A ship in passing up the canal is towed into the first lock at sea-level; the water is turned into the lock and in fifteen minutes the ship is raised 28 feet to the second lock; here the process is repeated and the ship rises to the third lock; then it is raised in this lock 28 feet to the level of the lake; it then steams into the lake, being just one and one-half hours going through the three locks. It passes on to the south locks and goes through them in one hour and a half. It then takes three hours for passage through all the six locks; this will leave from 7 to 9 hours to pass through the other parts of the canal, about 47 to 48 miles, or about 7 miles an hour. This of course is on the theory that everything works out without mishap and according to rule.
The lock walls are of concrete; the outside walls at Gatun are 50 feet thick, the center 60 feet thick. The side walls are, by plan, so reduced as to be 8 feet wide on top. The total bottom width of the twin locks is about 380 feet. The three sets of locks at Gatun make a concrete mass nearly 80 feet high, 380 feet wide and 3,000 feet long, less the lock spaces, tunnels, &c.
The canal is far from being a straight line across the isthmus; it makes many angles and yet does not coincide with the bed of the Chagres river. It is stated that the river crosses the canal many times between Gatun and where the Chagres enters the canal zone. It is evident that the canal does not entirely follow the line of the river.
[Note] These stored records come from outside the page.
Computed values

Formula; Space group; Functional; Result
Hf2Fe9Al8; R-3m; r²SCAN; "Bader partial charge averaged over Hf sites 1.45 e; Bader partial charge averaged over Fe sites -1.38 e; Bader partial charge averaged over Al sites 1.19 e"
orthorhombic Ba₂Au₃Sb; Fmmm; r²SCAN; "interband contribution to ε2 at 0.5 eV 13; interband contribution to ε2 at 0.75 eV 25; interband contribution to ε2 at 1 eV 16; interband contribution to ε2 at 1.25 eV 18; interband contribution to ε2 at 1.5 eV 16; interband contribution to ε2 at 2 eV 11"
tetragonal Y₂Sc₂Ge₂C; I4/mmm; r²SCAN; mean atomic volume 20.8 Å3/atom
orthorhombic Zr₃Al; Pmmn; r²SCAN; "R(450 nm) 56 %; R(550 nm) 57 %; R(633 nm) 57 %; R(650 nm) 57 %"
SrIr3Al2; P6/mmm; r²SCAN; "Bader partial charge averaged over Sr sites 1.40 e; Bader partial charge averaged over Ir sites -1.83 e; Bader partial charge averaged over Al sites 2.05 e"
HfCuZn2; Cmcm; r²SCAN; "NN Cu–Zn separation 2.45 Å; NN Hf–Cu separation 2.69 Å"
MnInF5; Immm; HSE06; calculated smallest direct gap 4.07 eV
tetragonal Sr₂Cu₃ZnSb₄; P4̄m2; r²SCAN; "interband contribution to ε2 at 3 eV 16; interband contribution to ε2 at 5 eV 7.4"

{"compound": "a-InGaZnO4 cooled at a rate of 3 × 10¹² K/s", "system": "Ga atom (bonded to 5 O at 1.86 to 2.07 Å), quenched structure 4, no defects", "method": "r2SCAN meta-GGA", "remark": "such values missed their lab check; a learned potential made the glass", "nuclear quadrupole coupling constant C_Q of ⁷¹Ga [MHz]": -18.2, "EFG asymmetry parameter η": 0.70}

First-principles data

HgRbCsGeSe4 (I222) was studied in PBEsol, where its incompressibility equals 21 GPa. Cu2MgO4 (Pmna) was studied in PBEsol+U, where its volume equals 10.2 A^3/atom. Within HSE06, SnSrBaS4 (Ama2) is found to have a crystal density of 3.843 g/cm³, a mean nearest-neighbour distance of 2.576 angstrom, a lattice constant a of 9.916 angstrom, a cell length b of 10.71 angstrom, a c-axis length of 7.681 angstrom and an average distance from Sr to its 7 nearest neighbors of 3.155 angstrom. Within HSE06, Sr2Sb2O5 (C2/m) (remark: without LO-TO splitting) is found to have a highest phonon wavenumber at q = 0 (without LO–TO splitting) of 669 cm-1. Zn2MgCl6 (C2/m) (with the lattice vectors of MgCd2Cl6) was studied in HSE06+D3(BJ), where its calculated Eg equals 5.34 eV. AlGaZn2Ca (Imm2) (with the lattice vectors of LaZn2GaAl) was studied in WC, where its density of states within about 0.2 eV of the Fermi energy equals 0.329 states/eV per atom. CoZn3N (P4/mmm) was studied in SCAN+rVV10, where its total magnetic moment per atom equals 0.17 μB/atom. Cu2PtTi (P4/mmm) was studied in SevenNet-l3i5 (machine-learned potential), where its formation enthalpy equals -0.34 eV atom⁻¹. Cd4HgSTe4 (R3m) was studied in PBEsol+D3 (remark: doubtful: the gap is so narrow that the bands may be crossed or inverted), where its calculated Eg equals 0.02 eV. Within SevenNet-0 (machine-learned potential), TlHSnF6 (P1) is found to have a lowest zone-center optical phonon frequency (negative if imaginary) of 33.43 cm-1. C49 ZrSi2 was studied in MS-PBEl, where its density of states within about 0.2 eV of the Fermi energy equals 0.235 states/eV per atom. Rh5Mg (R32) (at a pressure of 3 GPa) was studied in HSE06, where its lowest zone-center optical phonon frequency (negative if imaginary) equals 49.32 cm-1. As2S2Se (R3m) was studied in rev-vdW-DF2 (remark: doubtful: two programs disagree under rev-vdW-DF2), where its harmonic mean of the directional hole effective masses equals 0.618 mₑ. Within SevenNet-l3i5 (machine-learned potential), Al2Ru3Si (Cmmm) is found to have an incompressibility of 226 GPa. Within HSE06, WMoSc2Mg2O8 (C2/m) (at a pressure of 15 GPa) (remark: not the ground state) is found to have a calculated minimum vertical band gap of 1.485 eV and a max. atomic spin moment ms of 1.520 Bohr magnetons. Within r2SCAN, Cu4Ru (R-3m) is found to have a lowest zone-center optical phonon frequency (negative if imaginary) of 68.36 cm-1. InAl3As4 (Pmm2) was studied in r2SCAN+D3(BJ)-ATM, where its volume equals 23.9 A^3/atom. AuNiTi4 (P4/mmm) was studied in PBEsol+SOC, where its density of states within about 0.2 eV of the Fermi energy equals 0.710 states/eV per atom. Within HSE06, CdZnBa2 (P4/mmm) is found to have a calculated Eg of 0.00 eV. Within PBEsol, C15 Cr2Ti (ε_[111] = +0.5%, uniaxial) is found to have a lowest zone-center optical phonon frequency (negative if imaginary) of 234.1 cm-1. Within LDA+SOC, BaMg3 (Pmmm) (remark: doubtful) is found to have a Fermi velocity averaged over the Fermi surface of 4.400 10⁵ m/s. In experiments on unstrained FeNi (P4/mmm), the volume is 11.49 Å³/atom (diffraction). tetrataenite (FeNi) (+1% biaxial strain parallel to (110)) was studied in EAM (force field), where its volume equals 10.4 A^3/atom. In the lab, CdK4As2 (R-3m) at ambient pressure shows a = 5.797, c = 27.724 Å (diffraction). CdK4As2 (R-3m) (at a pressure of 4 GPa) was studied in r2SCAN, where its lattice constant a equals 5.440 angstrom, its c-axis length equals 26.56 angstrom, its crystal density equals 3.063 g/cm³, its mean nearest-neighbour distance equals 2.869 angstrom, its smallest first-neighbour distance of cadmium equals 2.435 angstrom and its d_max from Cd to its first coordination shell equals 2.435 angstrom. Within PET-MAD-S 1.6 (machine-learned potential), WNaCs2F6 (Fm-3m) is found to have a formation enthalpy of -2.64 eV atom⁻¹.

The slides are more numerous than the most of us have been advised. Even where the sides are of rock, slides may happen; the Panama rock is brittle and
when dry is easily fractured, and has little more sustaining power than clay. Both sides of the "cut" are subject to slides, and science cannot determine in advance where or when they may occur. It is a natural phenomenon, and beyond the ken of science.
They are without doubt caused by some peculiar weight pressure, and the remedy should come through the removal of the load.
Note:-A late book on the canal is by Bakenhus, Knapp and Johnson, 1915. Mr. Bakenhus writes upon the engineering features of the canal. From this it appears that Gatun Spillway is cut through the central hill and has a rock bottom. On this is built the concrete dam, arc-shaped, with the convex side towards the lake. The crest is 69 feet above sea-level, on this are 14 iron gates, 19 feet high, each about 45 feet wide. The gates will hold the water in the lake to the height of 88 feet above sea-level.
The length of the canal is given from shore to shore as 41.5 miles, and from deep water in Limon Bay to deep water in Panama Bay the length is 50.4 miles. Government engineers with access to the records speak with correctness; we may rely on their statements.
The question of the construction of the two treaties, respecting the Panama Canal, were in some phases before Congress for discussion at divers times in 1912, 1913 and in 1914 up to the date of the passage of the act repealing toll exemption.
The arguments made, in favor of exemption, during 1912 and 1913 were largely collected by Joseph R. Knowland of California and printed as a public document under the title "Symposium of views protesting against a surrender of American rights" in the tolls controversy; and which comprises 134 pages. This was the fortified position, behind which, the toll-exemption advocates sought to find protection. The arguments in the "Symposium" were perhaps the popular view in our country in 1912-13.
In 1914 another vista was opened up to our vision. Legal reasoning began to assert itself and many believed that toll exemption had been inconsiderately written into the "canal law." The repeal act was in 1914 brought before Congress with a purpose to determine the very right of the matter-morally, legally, nationally and internationally.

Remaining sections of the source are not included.